Metadata-Version: 1.1
Name: statprof-smarkets
Version: 0.2.0
Summary: Statistical profiling for Python
Home-page: https://github.com/smarkets/statprof
Author: Smarkets
Author-email: support@smarkets.com
License: LGPL 2, see LICENSE file
Description: statprof - statistical profiling for Python
        ===========================================
        
        .. image:: https://travis-ci.org/smarkets/statprof.svg?branch=master
            :target: https://travis-ci.org/smarkets/statprof
        
        .. image:: https://img.shields.io/pypi/v/statprof-smarkets.svg
            :target: https://pypi.python.org/pypi/statprof-smarkets
        
        This package provides a simple statistical profiler for Python.
        
        Python's default profiler has been ``lsprof`` for several years. This is
        an *instrumenting* profiler, which means that it saves data on every
        action of interest.  In the case of lsprof, it runs at function entry
        and exit.  This has problems: it can be expensive due to frequent
        sampling, and it is blind to hot spots *within* a function.
        
        In contrast, ``statprof`` samples the call stack periodically (by
        default, 1000 times per second), and it correctly tracks line numbers
        *inside* a function.  This means that if you have a 50-line function
        that contains two hot loops, `statprof` is likely to report them both
        accurately.
        
        .. note::
            This package does not yet work on Windows!
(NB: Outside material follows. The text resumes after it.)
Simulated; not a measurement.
{"formula": "Am", "space_group": "Fm-3m", "property": "optical response and colour of a metal", "method": {"name": "r²SCAN", "program": "dft", "known_error": "In our tests on 21 metals, its reflectance near 633 nm missed the measured one by 4 percentage points in the median, but by 19 to 28 in copper, TiN and AuAl₂, and in an earlier test by 38 in VN."}, "notes": ["The spectrum is that of independent particles, without local fields or spin–orbit coupling. The free electrons' damping isn't calculated, but taken as 0.1 eV. The transitions between bands are smeared by 0.1 eV, and their lifetimes, which would smooth peaks and dips, are left out.", "A reflectance is a flat surface's at normal incidence, and the colour is that of its mirror reflection in daylight. They and ε are means over polarisations. The film is free-standing and has that mean ε, and the sunlight is AM1.5G. The sphere is far smaller than the wavelength, and a value for a range is a mean over photon energy.", "The lowest plasmon is taken as the first energy at which ε₁ rises through zero with an ε₂ under 2, or under 5 if that zero is sharp. The strongest peak of energy loss can lie far higher.", "The remaining notes are on the crystal's structure and ground state.", "A partly filled 5f shell has several states in r²SCAN, and a calculation can end in one that is up to 0.1 eV per atom above the lowest, with another gap and another ranking of the magnetic orders. In our tests, r²SCAN's volumes for metals with moments on americium ran from 4 to 15% too large. In our tests against measurement, r²SCAN bound trivalent americium too weakly, by about 0.8 eV for each Am atom, and tetravalent by 0.4. So it can make americium divalent where it really isn't.", "The ground state's moments on americium are the spins alone, without the orbital moments that spin–orbit coupling brings. In trivalent americium, the usual kind, the orbital moment cancels the spin, so americium may really have no moment.", "DFT can miss strong correlation in the 5f bands of americium, so the real states at the Fermi level may be quite different.", "r²SCAN can give a metal moments that are too large, or that the real one lacks, and can choose the wrong order."], "caution": "Some of these results are doubtful; see the notes after them.", "values": {"unscreened_plasma_energy_of_free_electrons_eV": 2.48, "polarisation_of_plasmon_and_onset": "in the direction in which the crystal conducts best", "lowest_plasmon_eV": 7.86, "interband_onset_eV": null, "reflectance_percent": {"450 nm": 56, "550 nm": 56, "633 nm": 55, "650 nm": 55}, "permittivity_at_633_nm": {"ε1": -0.47, "ε2": 22}, "interband_ε2": {"0.5 eV": 46, "0.75 eV": 43, "1 eV": 40, "1.25 eV": 33, "1.5 eV": 24, "2 eV": 22, "3 eV": 12, "5 eV": 4.1}, "plasmonic_quality_−ε1/ε2_at_633_nm": 0.02, "colour_CIELAB": {"L*": 80, "a*": -1, "b*": 1, "C*": 1}, "sunlight_absorbed_by_an_opaque_piece_percent": 42, "daylight_through_a_10_nm_film_percent": 22, "width_of_hyperbolic_range_eV": null, "absorption_of_a_small_sphere_in_water_um2_per_um3": {"400 to 700 nm": 17, "700 to 1350 nm": 5.2}, "mean_interband_ε2_from_800_to_2500_nm": 37}, "structure": {"cell": {"a": 5.13}, "sites": [["Am", "4a", 0, 0, 0]], "relaxed_in": "r²SCAN", "starting_structure": "a measured one from the Crystallography Open Database"}, "ground_state": {"method": "r²SCAN", "program": "dft", "energy_above_hull_meV_per_atom": 0, "magnetic_order": "antiferromagnetic"}, "notes_on_the_results": {"notes": ["The free electrons' plasma energy is 2.48 eV (2.6 at 36° from c, 2.6 at 40° from a and 2.1 at 55° from b). The plasmon is given for light polarised in the direction in which the crystal conducts best. That polarisation's ε₁ first rises through zero at 0.60 eV, but with an ε₂ of 45 that is too damped to count as a plasmon. The lowest zero that is sharp, or has little loss, is the plasmon at 7.86 eV.", "For light polarised in the direction in which the crystal conducts best, the ε₂ of the transitions between bands is already over 1 at 0.3 eV, the lowest energy that is looked at, so no onset is given. A clear window, in which it stays under 1 just above the plasmon, is looked for only where the plasmon lies under 5 eV.", "The absorption of a small sphere of it in water has no strong, clear peak between 0.5 and 5 eV, but rises to 128 μm² per μm³ by 5 eV. The sphere's plasmon needs ε₁ near −3.5 and a small ε₂.", "From 1.58 eV to 1.94 eV, ε₁ is negative for one polarisation and positive for another, and that is the widest of several such stretches. But to count as hyperbolic it has to be larger in size than ε₂ in both, and no such range is 0.05 eV wide. Within that stretch it comes nearest at 1.76 eV, where ε is −2.6 + 22i at 55° from b and 2.3 + 22i at 45° from c.", "These are the figures of the magnetic order that is given, and can change much with that order. The plasma energy and colour can be far off if the moments are false. Correlation, which makes the electrons of a narrow f band heavier, is left out, so the real plasma energies are probably lower. Its magnetic order, with its orbitals, has less symmetry than the structure, and so adds to any difference between polarisations. Domains, or warmth, would average that part out. r²SCAN misplaces the f levels of Am, so the transitions from or to them are unreliable.", "The order of its spins splits polarisations that the structure makes alike, so its contrast between polarisations and any hyperbolic range may owe something to that order, and aren't given as values.", "The remaining notes are on the crystal's structure and ground state.", "Its volume ends 15% larger than in the measured structure from which it began, which is beyond the usual error.", "A non-collinear magnetic order, of which none was calculated, is likely to be lower.", "In its magnetic order, a distortion strains the crystal by up to 0.2% and shifts atoms by up to 0.02 Å, which is averaged out in the structure that is given.", "Spin–orbit coupling takes the ground state's density of states at the Fermi level from 1.01 to 1.68 per eV per atom. So large a change may come from a sharp peak, and is then unreliable."]}, "run_times": {"this_property": ["r²SCAN single point with independent-particle optics (4 atoms, 2,000 k-points, 85 empty bands, spin-polarised): 19 min on 16 vCPUs (AMD EPYC)."]}}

See the
            implementation and portability notes below for details.
        
        
        How to get it
        -------------
        
        Use pip!
        
        ::
        
            pip install statprof-smarkets
        
        Warning: it uses ``statprof`` as Python module name so this will conflict with
        original statprof installation if present.
        
        GitHub project page: https://github.com/smarkets/statprof
        
        PyPI page: https://pypi.python.org/pypi/statprof-smarkets
        
        Basic usage
        -----------
        
        It's easy to get started with ``statprof``:
        
        .. code-block:: python
        
            import statprof
        
            statprof.start()
            try:
                my_questionable_function()
            finally:
                statprof.stop()
                statprof.display()
        
        Or with a contextmanager:
        
        .. code-block:: python
        
            import statprof
            
            with statprof.profile():
                my_questionable_function()
        
        Or from command line:
        
        ::
        
            $ python -m statprof script.py
            # or
            $ python -m statprof -m script
            # or (this may depend on bash because http://www.gnu.org/software/bash/manual/bashref.html#ANSI_002dC-Quoting)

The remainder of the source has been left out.